Displaying Data Flashcards
how to draw a good graph (4)
- show the data
- make patterns in the data easy to see (avoid unnecessary clutter)
- represent magnitudes honestly (have a baseline)
- draw graphical elements clearly (appropriate font and text size)
frequency and frequency distribution (2)
- frequency: number of observations having a particular measurement in a sample
- frequency distribution: number of occurrences for all values in the data
relative frequency
- proportion of observations having a given measurement, calculated as the frequency divided by the total number of observations
relative frequency distribution
- proportion/fraction of occurrences of each value in a data set
frequency table (2)
- text display of the number of occurrences of each category in a data set
- categorical data for one variable
bar graph (2)
- uses the height of rectangular bars to display frequency distribution (or relative frequency distribution)

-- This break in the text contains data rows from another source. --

Machine-learning estimates, not calculations

- LaScO₃ (001)/Sr₃GeO (100) interface: ML-predicted r2SCAN+rVV10 ideal work of separation (W_sep) 0.82 J/m^2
Estimated by a model fitted to DFT

F-43m CdTe(110) on Pnma ThSe2(100); ML-predicted r2SCAN+rVV10; work of separation 0.3 J/m²
YGe3 (010)/hexagonal La (0001) interface; ML-predicted r2SCAN+rVV10; work of separation 3 J/m²
ZrTe (10-10)/K2S (111) interface; ML-predicted r2SCAN+rVV10 (remark: this method failed a lab check: work of separation); work of separation 0.2 J/m²
tetragonal MoO2 (001)/Mo3Ge (100) interface; ML-predicted r2SCAN+rVV10; work of separation 3.4 J/m²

Machine-learning estimates, not calculations

Crystal; Functional; Remark; Result
Ni3P(100)/KBr(110) stack; ML-r2SCAN+rVV10; this method failed a lab check: work of separation; work of separation (WoS) 0.58 J m⁻²
Sm(0001)/NiSi(111) stack; ML-r2SCAN+rVV10; -; work of separation (WoS) 3.43 J m⁻²
Sr(001) on top of CaSnO3(001); ML-r2SCAN+rVV10; this method failed a lab check: a work of adhesion's change between two substrates; interfacial cleavage energy 2.34 J m⁻²
P6222 TaGe2(0001) on P-3m1 Ag2BaS2(0001); ML-r2SCAN+rVV10; this method failed a lab check: work of separation; work of separation (WoS) 1.2 J m⁻²
Pt(110)/Zr2Si(101) stack; ML-r2SCAN+rVV10; -; work of separation (WoS) 5.74 J m⁻²
TiO2(101) [I41/amd]/Sr2PdO3(001) stack; ML-r2SCAN+rVV10; -; work of separation (WoS) 1.07 J m⁻²
SnTe(100)/HgCdTe2(100) [zincblende (110)] stack; ML-r2SCAN+rVV10; -; work of separation (WoS) 0.48 J m⁻²
MoSi2(001)/MnSb(10-11) stack; ML-r2SCAN+rVV10; -; work of separation (WoS) 2.2 J m⁻²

- categorical data for one variable
how to make a good bar graph (6)
- the bars must have equal widths to represent magnitude correctly
- baseline of y-axis is at 0
- bars should stand apart, spaces between bars
- nominal data: order categories based on frequency of occurrence
- ordinal data: present values in natural order
- total # of observations (n) in figure legend
bar graph vs pie chart (2)
- bar graph is usually better than a pie chart
- more difficult to compare frequencies, supplementary labelling required
histogram (3)
- uses area of rectangular bars to display the frequency distribution (or relative frequency distribution)
- data values split into consecutive bins/intervals of equal width
- used for single numerical variable
mode
- interval corresponding to the highest peak in the frequency distribution
bimodal
- frequency distribution having two distinct peaks
symmetric
- frequency distribution having frequencies on the left half of the histogram mirror the frequencies on the right half
skewed
- frequency distribution that is not symmetric for a numerical value
uniform
- frequency distribution having level frequency distribution (all frequencies are around the same range)
outliers
- observation well outside of the range of values of other observations in a data set
how to draw a good histogram (6)
- each bar must rise from baseline of 0
- no spaces between each bar
- “left closed” intervals: value 70 falls into the interval 70-72 rather than 68-70
- number of intervals should best show patterns and exceptions in the data
- use readable numbers for breakpoints (0.5 rather than 0.486)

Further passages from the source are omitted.